Friedman, J.P., Kapnick, Oing, Gonza´lez, JJ.
Order, Supreme Court, New York County (Shlomo Hagler, J.), entered April 11, 2019, which, inter alia, precluded petitioner from referring to certain unredacted documents inadvertently disclosed by respondent New York City Police Department in response to petitioner's request for documents pursuant to the Freedom of Information Law (FOIL), unanimously affirmed, without costs.

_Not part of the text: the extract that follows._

"Os", "Zr", "Os", "Zr", "Os"], "cartesian_positions_angstrom": [[-4.598, 5.34, -17.04], [-10.472, 11.263, -16.934], [-1.42, 4.735, -16.968], [-0.198, 2.139, -16.966], [-5.942, 8.071, -16.9], [-5.3, 12.499, -16.846], [-2.676, 7.281, -16.904], [-8.547, 13.206, -16.881], [-7.305, 10.675, -16.75], [0.509, 6.654, -16.925], [-3.917, 9.901, -16.726], [1.641, 4.116, -16.704], [-1.932, 8.651, -14.781], [-2.966, 4.974, -14.763], [-4.452, 7.279, -14.691], [-7.528, 8.358, -14.561], [3.48, 3.837, -14.541], [-1.152, 2.647, -14.535], [-5.627, 10.202, -14.475], [-6.435, 13.269, -14.418], [-9.646, 13.002, -14.399], [-0.596, 6.325, -14.378], [-8.011, 10.985, -13.848], [1.039, 4.09, -13.799], [-3.329, 9.514, -12.766], [-2.529, 3.878, -12.722], [-5.655, 8.326, -12.692], [-5.365, 11.621, -12.586], [-2.984, 6.501, -12.363], [3.784, 3.84, -12.086], [-0.246, 3.81, -11.678], [-7.493, 11.56, -11.563], [-0.622, 7.482, -11.377], [-7.406, 7.933, -11.081], [-0.048, 1.796, -10.455], [-7.748, 13.594, -10.414], [-3.912, 5.653, -10.268], [-3.723, 9.647, -10.129], [-0.072, 5.582, -10.155], [-7.687, 9.866, -9.985], [1.878, 1.925, -8.998], [1.942, 5.704, -8.919], [-5.898, 13.562, -8.846], [-2.011, 5.634, -8.835], [-5.66, 9.722, -8.762], [-5.717, 5.83, -8.771], [1.917, 3.8, -7.549], [-9.678, 11.626, -7.521], [-1.915, 7.655, -7.524], [-5.771, 11.65, -7.459], [-1.945, 3.743, -7.482], [-5.73, 7.76, -7.442], [-7.679, 7.73, -6.112], [-7.729, 11.567, -6.133], [-0.017, 7.68, -6.127], [-3.804, 7.712, -6.111], [-0.028, 0.004, -6.134], [-0.002, 3.847, -6.142], [-7.708, 9.634, -4.769], [-7.708, 13.488, -4.769], [-3.854, 5.781, -4.769], [-3.854, 9.634, -4.769], [0.0, 1.927, -4.769], [0.0, 5.781, -4.769], [-5.781, 5.781, -3.406], [-5.781, 9.634, -3.406], [1.927, 5.781, -3.406], [-1.927, 5.781, -3.406], [-9.634, 9.634, -3.406], [1.927, 1.927, -3.406], [-5.781, 7.708, -2.044], [-5.781, 11.561, -2.044], [-1.927, 3.854, -2.044], [-1.927, 7.708, -2.044], [-9.634, 11.561, -2.044], [1.927, 3.854, -2.044], [0.0, 7.708, -0.681], [-3.854, 7.708, -0.681], [0.0, 0.0, -0.681], [0.0, 3.854, -0.681], [-3.854, 11.561, -0.681], [-7.708, 11.561, -0.681], [-3.854, 5.781, 0.681], [-3.854, 9.634, 0.681], [0.0, 1.927, 0.681], [0.0, 5.781, 0.681], [-7.708, 9.634, 0.681], [-7.708, 13.488, 0.681], [1.927, 5.781, 2.044], [-1.927, 5.781, 2.044], [-9.634, 9.634, 2.044], [1.927, 1.927, 2.044], [-5.781, 5.781, 2.044], [-5.781, 9.634, 2.044], [-1.927, 3.854, 3.406], [-1.927, 7.708, 3.406], [-9.634, 11.561, 3.406], [1.927, 3.854, 3.406], [-5.781, 7.708, 3.406], [-5.781, 11.561, 3.406], [0.0, 0.0, 4.769], [0.0, 3.854, 4.769], [-3.854, 11.561, 4.769], [-7.708, 11.561, 4.769], [0.0, 7.708, 4.769], [-3.854, 7.708, 4.769], [-0.031, 1.917, 6.171], [0.022, 5.782, 6.148], [-7.774, 9.634, 6.133], [-7.754, 13.518, 6.175], [-3.758, 5.781, 6.129], [-3.823, 9.614, 6.11], [-1.849, 9.591, 7.381], [-5.797, 9.64, 7.37], [-1.85, 5.735, 7.544], [1.906, 5.789, 7.556], [-9.691, 9.744, 7.561], [-9.688, 13.473, 7.557], [-6.026, 11.54, 8.706], [-5.684, 7.662, 8.713], [-1.63, 7.739, 8.844], [1.744, 3.843, 8.916], [-1.894, 3.856, 8.993], [-9.63, 11.648, 9.079], [-3.978, 11.46, 9.649], [3.686, 3.879, 10.123], [-3.458, 7.781, 10.14], [-0.049, 3.805, 10.481], [-3.703, 3.946, 10.498], [-6.438, 11.14, 11.327], [-5.734, 7.364, 11.456], [-4.18, 9.709, 11.523], [-7.274, 13.536, 11.518], [-9.192, 12.125, 11.612], [-7.822, 8.896, 11.672], [-0.332, 1.696, 11.845], [-3.438, 6.052, 11.884], [0.031, 5.812, 11.983], [-9.269, 10.076, 13.516], [2.992, 3.006, 13.575], [1.905, 5.522, 13.574], [-1.837, 6.132, 13.598], [-0.199, 3.74, 13.593], [-2.908, 8.664, 13.635], [-4.156, 11.254, 13.633], [-3.589, 4.027, 13.63], [1.052, 1.136, 13.714], [-6.078, 9.348, 13.761], [-7.354, 11.996, 13.775], [-4.778, 6.671, 13.822], [-1.892, 3.89, 15.921], [1.351, 3.321, 15.95], [-7.006, 14.257, 15.963], [-7.676, 9.714, 15.988], [-4.472, 9.02, 15.993], [-1.29, 8.329, 15.985], [-5.758, 11.667, 16.003], [-8.924, 12.308, 16.026], [-0.566, 1.386, 16.02], [0.036, 5.813, 16.01], [-6.424, 7.1, 16.061], [-3.206, 6.406, 16.061], [2.942, 2.967, 18.34], [1.013, 1.038, 18.347], [-9.267, 10.036, 18.363], [-7.342, 11.966, 18.358], [-0.28, 3.58, 18.338], [1.64, 5.512, 18.323], [-2.873, 8.724, 18.344], [-4.802, 6.796, 18.349], [-3.51, 4.192, 18.333], [-1.58, 6.122, 18.33], [-6.074, 9.4, 18.379], [-4.149, 11.32, 18.366], [-8.948, 12.27, 20.704], [-7.02, 14.204, 20.707], [-5.737, 11.652, 20.747], [-7.665, 9.729, 20.753], [-0.617, 1.358, 20.679], [1.308, 3.262, 20.674], [-3.175, 6.45, 20.637], [-1.238, 8.384, 20.633], [0.026, 5.776, 20.669], [-1.892, 3.869, 20.657], [-6.393, 7.167, 20.705], [-4.46, 9.067, 20.695]]}, "structure_relaxed_in_r2scan": {"lattice_angstrom": [[3.854, 3.854, 0.0], [-11.561, 11.561, 0.0], [-2.082, -0.536, 39.922]], "species": ["Zr", "Zr", "Zr", "Os", "Os", "Os", "Os", "Os", "Zr", "Os", "Zr", "Zr", "P", "Os", "Zr", "Zr",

The court did not impose an unconstitutional prior restraint by precluding petitioner from referring to the source of unredacted documents inadvertently disclosed by respondent in the course of this FOIL proceeding, which were a small portion of the thousands of pages of records respondent has disclosed in response to petitioner's FOIL request (see e.g. Laura Inger M. v. Hillside Children's Ctr. , 17 A.D.3d 293, 295–296, 794 N.Y.S.2d 36 [1st Dept. 2005] ). "[A]n order prohibiting dissemination of discovered information before trial is not the kind of classic prior restraint that requires exacting First Amendment scrutiny" ( Seattle Times Co. v. Rhinehart , 467 U.S. 20, 33, 104 S.Ct. 2199, 81 L.Ed.2d 17 [1984] ). Instead, a court may restrict a litigant's use of information obtained through litigation as long as the restriction "furthers an important or substantial governmental interest unrelated to the suppression of expression," and "the limitation of First Amendment freedoms is no greater than is necessary or essential to the protection of the particular governmental interest involved" ( id. at 32, 104 S.Ct. 2199 [internal quotation marks and brackets omitted] ). Respondent had a substantial government interest in preventing the inadvertent disclosure of records. Furthermore, the protective order was narrowly tailored in expressly allowing petitioner to disseminate any information it had gleaned from the materials at issue, and requiring respondent to provide petitioner with replacement records bearing redactions that are not challenged on the merits on the instant appeal.